Another thing I know is that Coetzee, in real life and in the fictions in which he has taken on an alter ego, is morally stringent to an extreme degree. He is one of the only people I know who understands the meaning of supererogation. He holds others to immensely high standards and himself, if possible, to higher. When he writes about the ethics of vegetarianism in The Lives of Animals or Elizabeth Costello, it is not an idle point, but rather the plea of one who believes that our understanding of ethics itself should be expanded to include animals, and one who lives by that edict. But it is also the plea of one who (at least within recent memory) limited his contact with animals to the flocks of birds and so on migrating across his property. A (supposed) animal lover, in other words, without a pet. It would in no way surprise me if this man used a fictionalized autobiography to find fault with himself and his character, as he apparently does to a great extent.
Perhaps it is easier to take oneself to task for one's fictional failings than for one's very real ones, although at first glance it appears that the two may be one and the same, as when, for example Coetzee calls his character "autistic." That is an excellent metaphor, in fact; surely he is not cut out to fulfill even the barest social niceties.
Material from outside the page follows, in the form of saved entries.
DFT results

Within r2SCAN+rVV10, ZnAlSbTe (space group P3m1) is found to have an energy of formation of -0.4 eV per atom.
Within r2SCAN, RuPo2 (space group Pnnm) is found to have a volume of 26 Å³ per atom.
Within r2SCAN+rVV10, the sodium calcium silicide Na2CaSi4 (space group R-3m, rhombohedral) is found to have a density of 1.95 g/cm³, an energy above competing phases of 42 meV/atom, a cohesive energy of 3.58 eV/atom and a states at Fermi level of 0.12 per eV per atom.
The (011) face of silver tantalum sulfide Ag3TaS4 (space group Pnma, orthorhombic) was studied in r2SCAN+rVV10, where its surface energy equals 0.3 J/m².
Within HSE06, the platinum tin oxide PtSn2O6 (space group P42/mnm, tetragonal) (temperature: 300) is found to have a lattice thermal conductivity in its best direction at 300 K by the Boltzmann equation in HSE06 of 54.20 W/(m K), a mean lattice thermal conductivity with one isotope of each element at 300 K by the Boltzmann equation in HSE06 of 43.21 W/(m K), a share of the heat-carrying phonons' scattering that is by four-phonon collisions at 300 K by the Boltzmann equation in HSE06 of 4.3 %, a free path beyond which half of the heat is carried at 300 K by the Boltzmann equation in HSE06 of 117.4 nm, a lattice thermal conductivity along a at 300 K by the Boltzmann equation in HSE06 of 34.81 W/(m K) and a lattice thermal conductivity along b at 300 K by the Boltzmann equation in HSE06 of 34.81 W/(m K).
In experiments on ZnSiO3 (R-3), the density is 5.253 g/cm³ (ilmenite, X-ray density, powder X-ray diffraction). Within r2SCAN, ilmenite-type ZnSiO3 is found to have a density of 5.24 g/cm³, an energy above competing phases of 115 meV/atom and a cohesive energy of 5.31 eV/atom.
the Cs-Zr-Bi compound Cs2ZrBi2 (space group Ibam, orthorhombic) (temperature: 300) was studied in r2SCAN, where its lattice thermal conductivity along c at 300 K by the Boltzmann equation in r2SCAN equals 1.06 W/(m K).
In the lab, GaSe (hexagonal, layered) shows a density of 5.03 g/cm³. In the lab, GaSe (ε, P-6m2) shows a smallest direct gap of 2.03 eV (single crystal, optical absorption). GaSe (space group R-3m) was studied in HSE06, where its calculated least direct gap equals 2.61 eV and its density equals 3.54 g/cm³.
Within r2SCAN, ZnSc8Hf4Zr2N15 (space group C2/m, monoclinic) is found to have an energy of formation of -2.0 eV per atom.
Within r2SCAN, the bismuth titanium oxide Bi2Ti2O7 (space group Ima2, orthorhombic) is found to have a net moment of 0.0 μB per atom.
the silver indium aluminum telluride Ag2InAlTe4 (space group I-4, tetragonal) was studied in HSE06, where its calculated least direct gap equals 1.47 eV.
RbKTiMoN4 (space group Pca21, orthorhombic) was studied in r2SCAN, where its net moment equals 0.0 μB per atom.
Rb3NaEr2(IO3)F9 (space group R3m, rhombohedral) was studied in r2SCAN, where its density equals 4.75 g/cm³ and its energy above competing phases equals 74 meV/atom.
In experiments on ZrO2 (P21/c), the volume is 11.74 Å³/atom (diffraction). Within r2SCAN, orthorhombic-I ZrO2 (space group Pbca) is found to have a volume of 11 Å³ per atom.
Within r2SCAN, at 300 K with vibrations, Ac3Au3As4 (space group I-43d) is found to have a volume at 300 K with vibrations by r2SCAN of 26.06 Å³ per atom.
Within phonons alone in r2SCAN, at 300 K, Mg2B2N (space group R-3m, rhombohedral) (spin-orbit: if heavy) is found to have a phonon-limited resistivity at 300 K of 18.10 μΩ cm and a mean free path of electrons at 300 K in r2SCAN, with any correction for spin-orbit coupling of 6.5 nm.
Ag3TaTe4 (space group P-43m) (temperature: 300) was studied in Boltzmann equation in PET-MAD, on a structure that the potential relaxed and DFT didn't, where its share of the lattice thermal conductivity that is tunnelling between modes at 300 K by the Boltzmann equation in a learned potential equals 10.46 %, its share of the heat-carrying phonons' scattering that is by four-phonon collisions at 300 K by the Boltzmann equation in a learned potential equals 44.9 %, its free path beyond which half of the heat is carried at 300 K by the Boltzmann equation in a learned potential equals 21.2 nm, its lattice thermal conductivity along a at 300 K by the Boltzmann equation in a learned potential equals 0.70 W/(m K), its lattice thermal conductivity along b at 300 K by the Boltzmann equation in a learned potential equals 0.70 W/(m K) and its lattice thermal conductivity along c at 300 K by the Boltzmann equation in a learned potential equals 0.70 W/(m K).
Within derived from Eliashberg theory (on r2SCAN's linear response, with PBEsol's spin-orbit correction), the titanium tantalum nitride Ti3TaN4 (space group Pm-3m, cubic) (spin-orbit: if heavy) is found to have a depairing current density without defects of 398 MA/cm².
the strontium lead selenide SrPb4Se5 (space group R-3m, rhombohedral) was studied in r2SCAN+rVV10, where its bulk modulus equals 53 GPa.
AgCu4CdSn2Te4Se4 (space group P-42m, tetragonal) was studied in r2SCAN with the coupling to phonons, where its Sommerfeld coefficient γ in r2SCAN equals 15.46 mJ/(mol K²).
the Sc-Ti-Ni compound ScTiNi2 (space group P4/mmm, tetragonal) was studied in LDA, where its repulsion by spin fluctuations μₛ equals 0.22.
the lithium magnesium hydride LiMgH3 (space group Pnma, orthorhombic) was studied in HSE06, where its net moment equals 0.0 μB per atom.
1T-GeS2 was studied in r2SCAN+rVV10, where its net moment equals 0.0 μB per atom.
Within r2SCAN+rVV10, the cadmium zinc selenide Cd4ZnSe5 (space group R3m, rhombohedral) is found to have a density of 5.56 g/cm³, an energy above competing phases of 17 meV/atom and a cohesive energy of 2.77 eV/atom.
K5Cu2Cd4W4Te8Cl15 (space group R3, rhombohedral) was studied in HSE06, where its calculated band gap equals 1.2 eV.
Within r2SCAN+D4 with independent particles and HSE06's gap, where absorption reaches 1 per μm, GaGeSe (space group P-3m1, trigonal) is found to have a photon energy at which absorption reaches 1 per μm of 1.26 eV.
Within r2SCAN+DMFT at 600 K with J = 1.2 eV and a fixed double counting, antiperovskite Mn3HgN (j: 1.2, double counting: fixed, bands: r2scan, kelvin: 600) is found to have a resistivity's change with a tenth of the assumed scattering rate of 1 %, a paramagnet's power factor at 600 K by DMFT of 0.0 μW/(cm K²) and a paramagnet's electronic thermal conductivity at 600 K by DMFT of 6.7 W/(m K).
the magnesium gallium sulfide MgGa2S4 (space group R-3m, rhombohedral) was studied in G0W0@r2SCAN (with r2SCAN's spin-orbit coupling added), where its calculated least direct gap by G0W0 with spin-orbit coupling equals 2.99 eV and its calculated excess of the least direct gap over the band gap by G0W0 with spin-orbit coupling equals 0.00 eV.
Within r2SCAN+rVV10, Hf2As3Se (space group P4mm, tetragonal) is found to have a shear modulus of 68 GPa and a Young's modulus of 173 GPa.
The (112) surface of LiThSb2 (space group P4/nmm) was studied in r2SCAN+rVV10, where its surface energy equals 1.0 J/m².
L12 MgAl3 (spin-orbit: if heavy) was studied in anisotropic Eliashberg theory in r2SCAN, where its superconducting temperature by anisotropic Eliashberg theory in r2SCAN, with any correction for spin-orbit coupling equals 0.4 K.
the cadmium arsenide CdAs2 (space group P41212, tetragonal) was studied in r2SCAN+rVV10, where its volume equals 27 Å³ per atom.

So can we fault the real Coetzee for the failings of the fictionalized Coetzee if, in fact, the two possess the same underlying character, even if the life events that befall them are completely disparate? Perhaps we can. I can say without reading it that Summertime is clearly the work of one who is either pathologically modest or pathologically arrogant, perhaps to such an extent that deciding which one does not matter much. If the character of the man described therein is largely the same as the real man, than the fictionalized events become events that might have happened in a reality that might, perhaps should have, been. Perhaps Coetzee is simply too modest to give us anything other than a disparaging picture of himself, or perhaps he is simply too arrogant to give us the real, unvarnished, story. Perhaps he is no longer comfortable thinking of himself as anything but a character in his own fiction; perhaps he is just getting a jump on the inevitable biographers to come. Posterity will have its say, of course, and doubtless Coetzee will have his little laugh about posterity coming to grips with the post-modernity of this text. Those of us who've tried to know the man for real have found that it's best to glean what wisdom he is willing to give and save the puzzling over these mysteries for a kind of after-dinner drinking game that doesn't have a right answer. Maybe that's the best way to approach too--a riddle wrapped in a mystery wrapped in a drinking game for over intellectual graduate students and critics.